Beyond that, there is a certain satisfaction that comes from making a thing you can actually point to. I spent many years in college shuffling facts away into my memory and turning in papers that only one person ever read before I had this satisfaction. Then I took a watercolor class. I spent hours painting in the studio. Sometimes, I would only be working on color pallets or perfecting a particular stroke on a piece of practice paper, but at the end of my session I could sit back and literally point to what I had done. I could take it home and show it to my mother. I felt accomplished, even in a tiny way. I wonder if much of the dissatisfaction in our current work culture simply arises from our inability to point to any tangible product from our hours of toil.

For many years, my blog has filled this niche in my heart. I make a thing with words and put it out there on the internet for a few other people to find. Mostly, I simply enjoy the making of it and I enjoy rereading my old work from time to time. It is a ‘thing’ I can point to and remind myself where I’ve been and what I’ve done between here and there. (Which is probably more clinging, so that’s more grist for my meditations.)

You may note, however, that I have been absent of late. This is mostly due to my dissertation. This is predictable for PhD students, I have observed. We vanish into the wilderness of our books and data and theories, only to emerge months later starved for human company and incapable of monosyllabic conversation. I predict my blog will continue to feel the neglect for a few more months yet.

However, in the midst of all that, I did make a thing. It’s a little thing, a podcast with three episodes. It’s about my alma matter and current employer: University of the West. I had fun making it because I got to interview some of my favorite students and I got to work with a wonderful crew at Good Citizen Media Group who really made us sound far more professional than I ever felt. We were able to use some music from our students, Venerable Frank on a classic Chinese instrument and the punk duo Melody and PJ of Atomic Attractions. The entire process was fun.

The podcast was funded by a grant from the Frederick P. Lenz Foundation for American Buddhism. They were very kind to offer us support not knowing what we might create with it. We could only make these three episodes (no plans for an ongoing series), but we did our best to ensure they give any listener a good idea of what our school is like and what a Buddhist-inspired education could be. Most of the students I interviewed were not themselves Buddhist, but they’re very happy to be at a school founded on the principles of wisdom and compassion.

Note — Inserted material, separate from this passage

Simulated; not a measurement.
{"formula": "Hf2IrPt", "space_group": "Cmcm", "property": "orbital make-up of the electronic states", "method": {"name": "r²SCAN, with Löwdin's projections of the states", "program": "our DFT code", "known_error": "In our tests on 61 crystals, our DFT code and VASP agreed within 0.05 eV on a centre and 1 point on a share nine times in ten, but another choice of orbitals often changes a share by 10 to 60% of itself, and typically moves a centre by 0.1 eV, or by 0.3 for an early metal's d and 0.7 for a metal's p."}, "notes": ["Our DFT code projects the states on free atoms' orbitals, made orthogonal by Löwdin's method, and our own script averages over energy, so counts and shares are approximate.", "A shell's centre is the mean energy of the middle 80% of its filled states, over all its element's atoms, and its marks are the means around their 10% and 90% points. Its count includes its share of the bonds, so a formally empty shell has one too.", "Energies are from the Fermi level, and states are counted down to −12 eV, or −17 for Hf 5d. A shell may have gaps between its marks, so its centre is a mean and needn't be a level. Weight in a distant band can pull a mark far out, and the centre too.", "Densities of states are of both spins, and are converged to about 5%, except beside narrow peaks and in dips. Those at the Fermi level are averaged over about 0.1 eV, so beside a steep edge they take in its tail.", "The rest of the states lies in shells that aren't named, such as most elements' outer s, or in no orbital, as between the atoms. Most metals' empty p shells aren't projected on, so their neighbours' counts and shares take in part of that weight.", "These states are calculated without spin–orbit coupling, which would split Hf 5d, Ir 5d and Pt 5d."], "values": {"filled_shells": {"Hf 5d": {"electrons_per_atom": 2.9, "centre_eV": -3.38, "lower_mark_eV": -5.9, "upper_mark_eV": -0.8}, "Ir 5d": {"electrons_per_atom": 8.0, "centre_eV": -3.46, "lower_mark_eV": -5.0, "upper_mark_eV": -2.0}, "Pt 5d": {"electrons_per_atom": 8.8, "centre_eV": -4.36, "lower_mark_eV": -5.9, "upper_mark_eV": -2.5}}, "states_at_the_fermi_level_per_eV_per_atom": 0.49, "mean_states_per_eV_per_atom_in_ranges_from_the_fermi_level": {"−1.5 to 0 eV": 0.45, "−0.3 to 0 eV": 0.38, "0 to 0.3 eV": 0.61, "0 to 1.5 eV": 0.77}, "shares_at_the_fermi_level_percent": {"Hf 5d": 54, "Ir 5d": 11, "Pt 5d": 10, "the rest": 25}, "states_at_the_fermi_level_per_eV_per_atom_of_its_element": {"Hf 5d": 0.53, "Ir 5d": 0.22, "Pt 5d": 0.2}}, "structure": {"cell": {"a": 3.527, "b": 19.392, "c": 4.284}, "sites": [["Hf", "4c", 0, 0.0634, 0.25], ["Hf", "4c", 0, 0.8035, 0.25], ["Ir", "4c", 0, 0.6668, 0.25], ["Pt", "4c", 0, 0.4451, 0.25]], "relaxed_in": "r²SCAN", "starting_structure": "a calculated one from the Open Quantum Materials Database"}, "ground_state": {"method": "r²SCAN", "program": "our DFT code", "energy_above_hull_meV_per_atom": 66, "magnetic_order": "none"}, "notes_on_the_results": {"notes": ["Within 1.5 eV of the Fermi level the density of states, per eV and atom and averaged over about 0.1 eV, is highest (0.96) at +1.20 eV. Within 1.5 eV of the Fermi level it is lowest (0.33) at −0.30 eV."]}, "run_times": {"this_property": ["Our DFT code, r²SCAN single point with density of states (8 atoms, 800 k-points, 5,415-point k-mesh for the density of states): 40 s on 16 vCPUs (AMD EPYC)."]}}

Anyway, check it out, if you like. It’s called Journey UWest, which is a play on the ideas of education as a journey, the idea of Buddhism as a path, and the classic Chinese novel Journey to the West. If you’ve every wondered what I sound like, now is your chance to find out. Then you can read all future posts in my voice. (Although, personally, I prefer to read all my old posts in the mental voice of Patrick Steward, but who doesn’t?)